Certain embodiments also relate to apparatus for performing the operations herein. This apparatus may be specially constructed for the required purposes, or it may comprise a general purpose computer selectively activated or reconfigured by a computer program stored in the computer. Such a computer program may be stored in a computer readable storage medium, such as, but is not limited to, any type of disk including floppy disks, optical disks, CD-ROMs, and magnetic-optical disks, read-only memories (ROMs), random access memories (RAMs) such as dynamic RAM (DRAM), EPROMs, EEPROMs, magnetic or optical cards, or any type of media suitable for storing electronic instructions, and coupled to a computer system bus.
The algorithms and displays presented herein are not inherently related to any particular computer or other apparatus.

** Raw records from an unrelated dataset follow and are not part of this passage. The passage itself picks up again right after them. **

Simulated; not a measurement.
{"formula": "BaTiSiO5", "space_group": "C2/c", "property": "large polarons", "method": {"name": "r²SCAN, by Fröhlich's model and Feynman's solution of it, from the band masses, the Born charges and the vibrations at Γ", "program": "dft", "known_error": "In our tests on six simple semiconductors and halides, the electrons' coupling lay within 20% of the value that follows from measurements in five (listed by Devreese, arXiv:cond-mat/0004497) and was half of it in CuCl (whose measured phonon we took from memory), and holes, edges of d or f bands and compounds of Pb, Bi or Po weren't tested."}, "notes": ["Masses are in electron masses, at the polar phonons' energy from each band edge, and α is the Fröhlich coupling. The model leaves out short-range forces, which can trap a carrier whatever its α.", "Here k is in the reciprocal vectors of the cell that is given.", "The remaining notes are on the crystal's structure and ground state.", "The gap in r²SCAN is typically 20 to 30% too narrow, by our tests."], "caution": "Some of these results are doubtful; see the notes after them.", "values": {"electron_frohlich_coupling": null, "electron_polaron_binding_meV": null, "electron_polaron_mass_m_e": null, "hole_frohlich_coupling": null, "hole_polaron_binding_meV": null, "hole_polaron_mass_m_e": null, "mean_longitudinal_polar_phonon_meV": null}, "structure": {"cell": {"a": 6.875, "b": 9.165, "c": 7.211, "beta": 113.52}, "sites": [["Ba", "4e", 0, 0.3342, 0.25], ["Ti", "4a", 0, 0, 0], ["Si", "4e", 0, 0.692, 0.25], ["O", "4e", 0, 0.0535, 0.25], ["O", "8f", 0.0837, 0.2029, 0.6112], ["O", "8f", 0.1923, 0.4154, 0.8966]], "relaxed_in": "r²SCAN", "starting_structure": "a calculated one from the Alexandria database"}, "ground_state": {"method": "r²SCAN", "program": "dft", "energy_above_hull_meV_per_atom": 70, "magnetic_order": "none"}, "notes_on_the_results": {"notes": ["A vibration at Γ is imaginary, at 112i cm⁻¹, so the crystal would distort. That vibration's kinetic energy is 71% Ti and 26% O.", "ε∞ is 4.32. What follows is for the undistorted crystal, and leaves out any vibration that stays imaginary with the long wave's own field. By the others, 1/ε∞ − 1/ε₀, as a mean over directions, is 0.261, which is over 1/ε∞, as it can be only in an unstable crystal. The longitudinal polar modes that screen most lie between 5 and 117 meV. One mean stands for them only roughly. Of all this, only ε∞ counts as a value.", "Electrons, at the zone-boundary point k = (0.5, 0.5, 0): the conductivity mass is 1.7, and α uses ⟨√m⟩² = 2.6. Summed over the polar modes, α is 9.16, and with a mean phonon of 41 meV the length √(ħ/2mω) is 5.9 Å. The polaron is bound by 485 meV, and its mass is 900. With the band's anisotropy, the coupling is taken to add to the polaron's mass as α = 13.78 would in a round band. By direction and band, the masses run from about 0.75 to 15 or more, so one mass stands for them only roughly. The polaron's binding and mass are unsure, since so strongly coupled a carrier may well trap itself and hop, which a large polaron's model doesn't describe. None of these numbers for the electrons counts as a value, since the crystal would distort, and since in r²SCAN another valley at Γ, or a flat stretch of the band, lies within 0.05 eV of their edge, and the model leaves that out.", "Holes, at the zone-boundary point k = (0, 1, 0): the conductivity mass is 1.2, and α uses ⟨√m⟩² = 1.6. Summed over the polar modes, α is 7.26, and with a mean phonon of 42 meV the length √(ħ/2mω) is 7.5 Å. The polaron is bound by 353 meV, and its mass is 77. With the band's anisotropy, the coupling is taken to add to the polaron's mass as α = 9.03 would in a round band. By direction and band, the masses run from about 0.57 to 5.7 or more, so one mass stands for them only roughly. The polaron's binding and mass are unsure, since so strongly coupled a carrier may well trap itself and hop, which a large polaron's model doesn't describe. None of these numbers for the holes counts as a value, since the crystal would distort, and since in r²SCAN another valley at a point near k = (0.51, 0, −0.21), or a flat stretch of the band, lies within 0.05 eV of their edge, and the model leaves that out."]}, "run_times": {"this_property": ["r²SCAN DFPT Γ-point phonons, permittivity and Born charges with their ground state (16 atoms, 84 k-points, further k-points of its own for the field's response): 50 s on 16 vCPUs (Intel Xeon).", "r²SCAN single point with band energies, 2 runs (16 atoms, 45 k-points): 11 s (bands at 105 k-points) and 16 s (bands at 189 k-points) on 16 vCPUs (Intel Xeon).", "r²SCAN single point with band energies, 5 runs (16 atoms, 45 k-points): from 8 s (bands at 8 k-points) to 16 s (bands at 18 k-points) on 4 vCPUs (Intel Xeon), summing to 60 s.", "Together these used 25 vCPU-minutes."]}}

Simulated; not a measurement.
{"formula": "La2Pd12Si7", "space_group": "P-3", "property": "relaxed structure and formation energy", "method": {"name": "r²SCAN", "program": "dft", "known_error": "On alloys and other crystals with few anions or none in our tests, it missed measured formation enthalpies by 0.05 eV per atom and volumes by 1.5% on average. Its competing phases and elements may have used any of our builds. Put on one zero, their energies agreed within 0.13 meV per atom in nine of ten, but about one magnetic run in fifty ended in another state."}, "notes": ["A learned potential took the relaxation's first steps, and DFT finished it. No distortion of lower symmetry was looked for, except any that an order of spins or orbitals brings, so the crystal may be unstable against one.", "The hull is built from a list of measured and predicted phases of these elements, in the same method. Most of those were relaxed by a learned potential and then loosely by DFT, which in a few left the potential's cell as it was.", "In our tests the cohesive energies of 22 transition metals missed by 0.4 eV per atom on average, and a compound carries its elements' errors in proportion.", "The states at the Fermi level are averaged over about 0.1 eV.", "A label such as Pd1 counts that element's sites, in the structure's order.", "The formation energy is relative to double hcp La, fcc Pd (ferromagnetic in r²SCAN, unlike the real metal; the moments lower that metal by about 10 meV per Pd atom) and diamond Si.", "Our list of phases has no other structure of this formula, so none was compared."], "structure": {"cell": {"a": 9.992, "c": 3.924}, "sites": [["La", "2d", "1/3", "2/3", 0.2516], ["Pd", "6g", 0.059, 0.4384, 0.7484], ["Pd", "6g", 0.1119, 0.255, 0.2493], ["Si", "1a", 0, 0, 0], ["Si", "6g", 0.1107, 0.71, 0.7496]], "relaxed_in": "r²SCAN", "before_relaxation": {"source": "a calculated one from the Alexandria database", "space_group": "P-3", "cell": {"a": 10.072, "c": 3.931}, "sites": [["La", "2d", "1/3", "2/3", 0.2522], ["Pd", "6g", 0.0596, 0.4393, 0.7487], ["Pd", "6g", 0.1121, 0.2558, 0.25], ["Si", "1a", 0, 0, 0], ["Si", "6g", 0.1121, 0.7104, 0.7497]]}}, "values": {"formation_energy_eV_per_atom": -0.811, "energy_above_hull_meV_per_atom": 0, "cohesive_energy_eV_per_atom": 5.08, "band_gap_eV": 0.0, "states_at_fermi_level_per_eV_per_atom": 0.33, "unenhanced_sommerfeld_coefficient_mJ_per_K2_per_mol_of_atoms": 0.79, "density_g_per_cm3": 8.57, "volume_Å3_per_atom": 16.16, "magnetic_order": "none", "dimensions_of_bonding": 3, "is_polar": false, "nearest_neighbours_Å": {"Pd–Si": 2.42, "La–Si": 3.15}, "neighbours": {"La": "6 Si (3 at 3.15 and 3 at 3.16 Å), 12 Pd at 3.20 to 3.57 Å and 2 La at 3.92 Å", "Pd1": "4 Si at 2.50 to 2.54 Å, 5 Pd at 2.85 to 2.91 Å and 3 La (1 at 3.20, 1 at 3.22 and 1 at 3.52 Å)", "Pd2": "4 Si (2 at 2.42 and 2 at 2.56 Å), 7 Pd at 2.85 to 2.96 Å and 1 La at 3.57 Å", "Si1": "6 Pd at 2.42 Å", "Si2": "7 Pd at 2.42 to 2.56 Å and 2 La at 3.15 and 3.16 Å"}, "shortest_distances_of_other_pairs_Å": {"Si–Si": 3.71}, "lowest_mixture_of_other_formulas": [{"formula": "Pd2Si", "space_group": "P-62m", "share_of_atoms": 0.429, "formation_energy_eV_per_atom": -0.683, "structure_is_from": "the Materials Project"}, {"formula": "LaPd2Si2", "space_group": "I4/mmm", "share_of_atoms": 0.374, "formation_energy_eV_per_atom": -0.958, "structure_is_from": "the Materials Project"}, {"formula": "La3Pd20Si6", "space_group": "Fm-3m", "share_of_atoms": 0.197, "formation_energy_eV_per_atom": -0.812, "structure_is_from": "the Materials Project"}], "energy_above_that_mixture_meV_per_atom": 0}, "notes_on_the_results": {"notes": ["The relaxed crystal is itself among the listed phases, one from Alexandria.", "No lower state came from starting with parallel spins."]}, "run_times": {"relaxation_and_ground_state": ["The learned potential PET-MAD, first guess at the structure, which DFT may not use (21 atoms): 15 s on 4 vCPUs (AMD EPYC).", "r²SCAN single point, 2 runs (21 atoms): 7 s (36 k-points, spin-polarised) and 12 s (325 k-points) on 16 vCPUs.", "r²SCAN single point, 3 runs (21 atoms, 96 k-points, light settings): from 22 s to 80 s (spin-polarised) on 4 vCPUs (Intel Xeon), summing to 2.2 min.", "r²SCAN relaxation (21 atoms, 144 k-points, 5 steps): 15 s on 16 vCPUs (Intel Xeon).", "r²SCAN single point with band energies (21 atoms, 144 k-points, bands at 116 k-points): 2.4 min on 4 vCPUs (Intel Xeon Platinum 8488C).", "Together these used 29 vCPU-minutes."]}}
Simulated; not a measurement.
{"film": "amorphous In–Ga–Zn oxide (In:Ga:Zn = 1:4:1)", "defect": "one H in an oxygen vacancy", "method": "Plane-wave PAW DFT in VASP 6.6.1, with the potentials In_d, Ga_d_GW, Zn, O and H, at 450 eV, in a periodic amorphous cell of about 72 metal atoms, made self-consistent at the one k-point (¼, ¼, ¼). Each run begins with a rough one in PBEsol, which in a charged cell gives a BRMIX warning, as it starts from neutral atoms. Every run is a single point at a structure that r²SCAN relaxed in our DFT code, in a cell that a learned potential had quenched. A defect's structure is a minimum from a search about one site. It needn't be the lowest there, nor its charge the stable one. The cell has one defect for about 100 O, and a uniform background cancels any charge. Its O are matched to the perfect film's by the least movement, which also names any vacant site, and a distance from the defect is from the nearest of that site and its H. r²SCAN and LAK are meta-GGAs, and HSE06 is a screened hybrid. A shift is a core electron's binding energy, as XPS sees it, less its element's mean in the perfect cell. An initial-state shift has no hole, and is that of the depth of r²SCAN's 1s level, for the metals too. A shift with the hole comes from the cost in total energy of taking an electron from one atom's O 1s, In 3d, Ga 2p or Zn 2p shell and out of the cell, while the valence electrons relax, without spin, and the atoms and the other core electrons are held. That cost less the 1s level's depth is set against its mean over eight O, or two atoms of that metal, drawn at random from the perfect cell, and the difference is added to the initial-state shift. A defect's cell is aligned with the perfect one on the levels of the half of the atoms that lie furthest from the defect. The atoms described are any hydroxyl's O, the nearest metal to any H on metal and, where electrons are trapped, the nearby metal or pair of metals whose spheres gain most s electrons in r²SCAN. Beside an H, those must also match the metals that hold the electrons in our DFT code. In a few per cent of traps, the second metal so chosen holds little of them. If that leaves no O or no metal, the most changed one is added, which is that within 4 Å whose 1s level the defect moves most, up or down. In, Ga and Zn count as bonded to O within 2.65, 2.35 and 2.5 Å, and to H within 2.45, 2.2 and 2.25, and H to O within 1.3.", "film's_making": "The film is modelled by 8 cubic, periodic and stoichiometric cells of 174 atoms, with no surface and no hydrogen of their own. A learned potential cooled each from a melt, at 10 K/ps from 1,900 to 700 K, at no pressure. r²SCAN relaxed the cells to zero pressure, though a cube keeps a shear stress of about 1 GPa, and aged them: it put a vacancy (neutral, and +2) or a proton at each O, or a hydride beside each metal atom, relaxed, undid that and relaxed again, and kept any form that was over 0.04 eV lower with no O–O or metal–metal bond. A wider search can still find lower ones. A sputtered or ALD film isn't made so, and its structure may differ.", "known_errors": "An initial-state shift can have the wrong sign beside a defect: in our first 450 or so defects, r²SCAN's hole added 0.4 to 1.0 eV at a hydroxyl, and took 0.3 to 1.0 eV from a metal with trapped electrons, 0.2 ± 0.1 from a hydride's metal and 0.1 ± 0.2 from an O beside a vacancy. Beside a charged defect that was alone, with no free carriers, the shifts would be roughly 0.2 eV higher for each positive charge and lower for each negative one, which can be 100% of them, and that isn't added. The few drawn atoms leave the zero of the shifts with a hole unsure by about 0.04 eV, or 8% of a shift of 0.5 eV. In five defects' cells, a cutoff of 600 eV or four k-points moved r²SCAN's shifts by at most 0.01 eV, or 2% of their mean size. Between gases, such shifts were within about 5% of those of PySCF with all electrons, though each metal had only two or three gases. No larger cell was tried, and no second code has repeated a film.", "lab_check": "Against hydroxyls' measured O 1s shifts in eight crystalline hydroxides and oxyhydroxides, r²SCAN's were 13% (0.15 eV) off on average, mostly too small, which passes our bar of 25%. LAK's were 11% off, and HSE06's 12%. In amorphous InGaZnO₄, ZnGa₂O₄ and ZnAl₂O₄, seven separations of O 1s from a metal's line, less the same in that metal's own oxide, were 78% (0.19 eV) off in r²SCAN, which misses that bar, though the sources themselves scatter by about 0.3 eV. The shifts of metal–metal bonds in GaSe and InSe had the right sign and were 33% too small, but are too few for a test. No shift at a vacancy or a hydride was checked.", "series": "XPS shifts: single H atoms in oxygen vacancies in amorphous In–Ga–Zn oxide (In:Ga:Zn = 1:4:1)", "cell": {"name": "cell 2, site 164", "atoms_with_no_defect": "In12 Ga48 Zn12 O102", "side_Å": 12.82, "film's_density_g/cm³": 5.53}, "charge": "+1", "hydrogen_is": "H on metal", "metals_about_the_vacant_site_in_the_perfect_film": "Ga3", "atoms_within_4_Å_of_the_defect_or_described_below,_by_their_numbers_in_this_cell,_xyz_in_Å": "the vacant site: -0.27 0.00 0.56; H 173: 0.00 0.00 0.00; Ga 13: -0.33 -1.46 -0.43; Ga 26: 0.84 1.18 2.26; O 79: -0.96 1.34 2.67; Zn 71: 0.49 1.19 -2.40; O 137: 0.28 -2.64 0.98; Ga 33: 1.66 -1.61 1.87; O 155: 2.15 0.07 -1.90; O 169: 2.47 0.17 1.49; O 167: -1.44 1.34 -2.13; O 144: -2.02 -1.91 -0.94; Ga 52: -2.60 0.53 2.29; O 84: 0.70 -2.39 -1.68; O 154: 0.78 -0.70 3.30; O 80: 1.28 2.54 1.07; O 88: -2.81 -1.31 1.82; O 103: -3.21 1.08 0.59; Ga 57: -2.33 2.01 -0.70; Ga 34: 3.20 -0.02 -0.30; O 105: 2.70 -2.04 0.30; O 106: -1.41 3.22 0.29; Zn 60: 0.35 3.72 -0.17; Ga 56: -3.52 -1.88 0.16; O 141: 1.14 3.10 -1.91", "atoms": [{"line": "O 1s of atom 103", "is": "the most changed O within 4 Å", "neighbours_(and_how_many_O_each_metal_has)": "Ga at 1.82 Å (4 O), Ga at 1.89 Å (4 O), Zn at 2.01 Å (5 O)", "from_the_defect_Å": 3.13, "in_the_perfect_film": "Ga at 1.82 Å (4 O), Ga at 1.85 Å (4 O), Zn at 2.01 Å (4 O)", "moved_from_there_Å": 0.09, "initial-state_shift_in_r²SCAN_eV": -0.24, "of_which_the_change_from_the_perfect_film_eV": -0.21, "shift_with_the_hole_eV": {"r²SCAN": -0.26, "LAK": -0.28, "HSE06": -0.29}}, {"line": "Ga 2p of atom 13", "is": "the nearest metal to an H on metal", "neighbours": "O at 1.82, 1.86 and 1.94 Å; H at 1.56 Å; nearest metal Ga at 3.02 Å", "from_the_defect_Å": 1.56, "in_the_perfect_film": "O at 1.82, 1.83, 1.84 and 1.94 Å; nearest metal Ga at 2.96 Å", "moved_from_there_Å": 0.12, "initial-state_shift_in_r²SCAN_eV": 0.19, "of_which_the_change_from_the_perfect_film_eV": -0.05, "shift_with_the_hole_eV": {"r²SCAN": 0.1, "LAK": 0.08, "HSE06": 0.08}}], "other_atoms_within_4_Å": {"columns": "the atom (and its neighbours), its distance from the defect in Å, its initial-state shift in r²SCAN, and the change in that from the perfect film, in eV", "rows": ["Ga 26 (5 O) 2.34 0.20 0.15", "O 79 (InGa2) 2.59 -0.20 -0.01", "Zn 71 (4 O) 2.73 0.29 0.07", "O 137 (InGa2, was InGa3) 2.73 0.38 -0.12", "Ga 33 (5 O) 2.83 0.07 -0.09", "O 155 (Ga2Zn) 2.87 0.10 -0.01", "O 169 (Ga4) 2.89 0.43 0.02", "O 167 (InGaZn) 2.90 -0.23 0.08", "O 144 (Ga2Zn) 2.93 0.07 -0.09", "Ga 52 (4 O) 2.95 0.42 0.27", "O 84 (Ga3) 3.00 0.05 -0.10", "O 154 (InGa3, was InGa2) 3.01 -0.20 0.16", "O 80 (Ga2Zn) 3.02 -0.37 0.08", "O 88 (InGa2) 3.12 0.10 -0.19", "Ga 57 (4 O) 3.14 -0.25 0.02", "Ga 34 (5 O) 3.21 0.09 0.00", "O 105 (Ga4) 3.40 -0.35 -0.01", "O 106 (Ga2Zn) 3.43 -0.42 -0.06", "Zn 60 (4 O, was 5 O) 3.74 -0.39 0.00", "Ga 56 (4 O) 3.77 0.13 -0.08", "O 141 (InGaZn2) 3.82 0.67 0.05"]}, "initial-state_shifts_in_r²SCAN_of_the_cell's_101_O": {"mean_change_from_the_perfect_film_of_the_14_within_4_Å_eV": -0.03, "greatest_eV": {"here": 1.25, "at_the_same_sites_in_the_perfect_film": 1.29}, "number_over_+0.8_eV": {"here": 1, "at_the_same_sites_in_the_perfect_film": 1}}, "rough_addition_to_the_shifts_beside_the_defect_if_it_were_alone,_with_no_background_or_free_carriers,_as_a_point_charge_in_the_film's_calculated_static_permittivity_eV": 0.22, "mean_seconds_for_one_hole_on_16_vCPUs,_with_the_last_two_starting_from_r²SCAN's_orbitals": {"the start in PBEsol": 358, "r²SCAN": 572, "LAK": 530, "HSE06": 3726}, "run_times": ["r²SCAN ground state, with core levels and field gradients, in VASP, 2 runs (174 atoms): 726 to 783 s each on 16 vCPUs (AMD EPYC).", "single points with a core hole in r²SCAN, then LAK, then HSE06, in VASP, 2 runs (174 atoms): 5,112 to 5,264 s each on 16 vCPUs (AMD EPYC).", "LAK ground state, with core levels and field gradients, in VASP (174 atoms): 951 s on 16 vCPUs (AMD EPYC).", "HSE06 ground state, with core levels and field gradients, in VASP (174 atoms): 4,010 s on 16 vCPUs (Intel Xeon)."]}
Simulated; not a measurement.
{"formula": "Ti3Co2Ni", "space_group": "P4/mmm", "property": "relaxed structure and formation energy", "method": {"name": "r²SCAN", "program": "dft", "known_error": "On magnetic metals in our tests, it missed measured formation enthalpies by 0.08 eV per atom and volumes by 2% on average. Its competing phases and elements may have used any of our builds. Put on one zero, their energies agreed within 0.13 meV per atom in nine of ten, but about one magnetic run in fifty ended in another state."}, "notes": ["A learned potential took the relaxation's first steps, and DFT finished it. No distortion of lower symmetry was looked for, except any that an order of spins or orbitals brings, so the crystal may be unstable against one.", "The hull is built from a list of measured and predicted phases of these elements, in the same method. Most of those were relaxed by a learned potential and then loosely by DFT, which in a few left the potential's cell as it was.", "In our tests the cohesive energies of 22 transition metals missed by 0.4 eV per atom on average, and a compound carries its elements' errors in proportion.", "The states at the Fermi level are averaged over about 0.1 eV.", "A label such as Ti1 counts that element's sites, in the structure's order.", "The formation energy is relative to ω-Ti (lower in r²SCAN than its usual form), ferromagnetic fcc Co (lower in r²SCAN than its usual form) and ferromagnetic fcc Ni.", "r²SCAN puts the magnetic metals Cr, Fe and Co too low in energy beside many of their compounds, so one that has been made can seem unstable, most of all where that element is among its competing phases. In our tests, the formation energies of CoSb, Co₂P, Zr₂Co, HfCo₂, FeGe, FeSi and Cr₃Si lay about 0.1 to 0.2 eV per atom above measured ones, but those of Pt's alloys with Cr or Fe (CrPt₃, FePt, FePt₃ and Fe₃Pt) lay about as far below.", "r²SCAN can give a metal moments that are too large, or that the real one lacks, and can choose the wrong order."], "values": {"formation_energy_eV_per_atom": -0.375, "energy_above_hull_meV_per_atom": 31, "cohesive_energy_eV_per_atom": 5.07, "band_gap_eV": 0.0, "states_at_fermi_level_per_eV_per_atom": 0.93, "unenhanced_sommerfeld_coefficient_mJ_per_K2_per_mol_of_atoms": 2.2, "density_g_per_cm3": 6.64, "volume_Å3_per_atom": 13.35, "magnetic_order": "antiferromagnetic", "kind_of_order_is_decided_in_this_method": true, "net_moment_μB_per_formula_unit": 0.0, "dimensions_of_bonding": 3, "is_polar": false, "nearest_neighbours_Å": {"Ti–Co": 2.57, "Ti–Ni": 2.59}, "neighbours": {"Ti1": "8 Co at 2.60 Å and 6 Ti (2 at 2.97 and 4 at 2.99 Å)", "Ti2": "4 Co at 2.57 Å, 4 Ni at 2.59 Å and 6 Ti (1 at 2.97 and 5 at 2.99 Å)", "Co": "8 Ti (4 at 2.57 and 4 at 2.60 Å), 1 Ni at 2.96 Å and 5 Co (4 at 2.99 and 1 at 3.01 Å)", "Ni": "8 Ti at 2.59 Å, 2 Co at 2.96 Å and 4 Ni at 2.99 Å"}, "lowest_mixture_of_other_formulas": [{"formula": "TiCo", "space_group": "Pm-3m", "share_of_atoms": 0.667, "formation_energy_eV_per_atom": -0.408, "structure_is_from": "the Materials Project"}, {"formula": "TiNi", "space_group": "Cmcm", "share_of_atoms": 0.333, "formation_energy_eV_per_atom": -0.4, "structure_is_from": "the Materials Project"}], "energy_above_that_mixture_meV_per_atom": 31}, "structure": {"cell": {"a": 2.994, "c": 8.933}, "sites": [["Ti", "1a", 0, 0, 0], ["Ti", "2g", 0, 0, 0.3326], ["Co", "2h", 0.5, 0.5, 0.1686], ["Ni", "1d", 0.5, 0.5, 0.5]], "relaxed_in": "r²SCAN", "before_relaxation": {"source": "a calculated one from the Alexandria database", "space_group": "P4/mmm", "cell": {"a": 2.966, "c": 9.063}, "sites": [["Ti", "1a", 0, 0, 0], ["Ti", "2g", 0, 0, 0.3288], ["Co", "2h", 0.5, 0.5, 0.1635], ["Ni", "1d", 0.5, 0.5, 0.5]]}}, "notes_on_the_results": {"notes": ["Another structure of this formula, one from Alexandria in space group P-3m1, lies 3 meV per atom above the crystal, which counts as a tie, and has nearly the same volume."]}, "run_times": {"relaxation_and_ground_state": ["The learned potential PET-OMat, first guess at the structure, which DFT may not use (6 atoms): 9 s on 4 vCPUs (Intel Xeon).", "r²SCAN single point (6 atoms, 128 k-points, spin-polarised): 64 s on 4 vCPUs (Intel Xeon).", "r²SCAN relaxation, 4 runs (spin-polarised): from 7 s (6 atoms, 486 k-points, 6 steps) to 3.1 min (24 atoms, 108 k-points, 15 steps) on 16 vCPUs (AMD EPYC), summing to 3.7 min.", "r²SCAN single point, 17 runs: from 4 s (6 atoms, 486 k-points, light settings) to 42 s (12 atoms, 324 k-points, spin-polarised, light settings) on 4 vCPUs, summing to 5.9 min.", "r²SCAN single point, 6 runs (spin-polarised): from 13 s (12 atoms, 400 k-points, light settings) to 34 s (24 atoms, 192 k-points, light settings) on 16 vCPUs, summing to 1.8 min.", "r²SCAN single point with band energies (12 atoms, 576 k-points, bands at 155 k-points, spin-polarised): 26 s on 16 vCPUs (Intel Xeon).", "Together these used 2.1 vCPU-hours."]}}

Various general purpose systems may be used with programs in accordance with the teachings herein, or it may prove convenient to construct more specialized apparatus to perform the required method steps. The required structure for a variety of these systems will appear from the description herein. In addition, certain embodiments are not described with reference to any particular programming language. It will be appreciated that a variety of programming languages may be used to implement the teachings of such embodiments as described herein.
Besides what is described herein, various modifications may be made to the disclosed embodiments and implementations thereof without departing from their scope. Therefore, the illustrations and examples herein should be construed in an illustrative, and not a restrictive sense. The scope of the invention should be measured solely by reference to the claims that follow.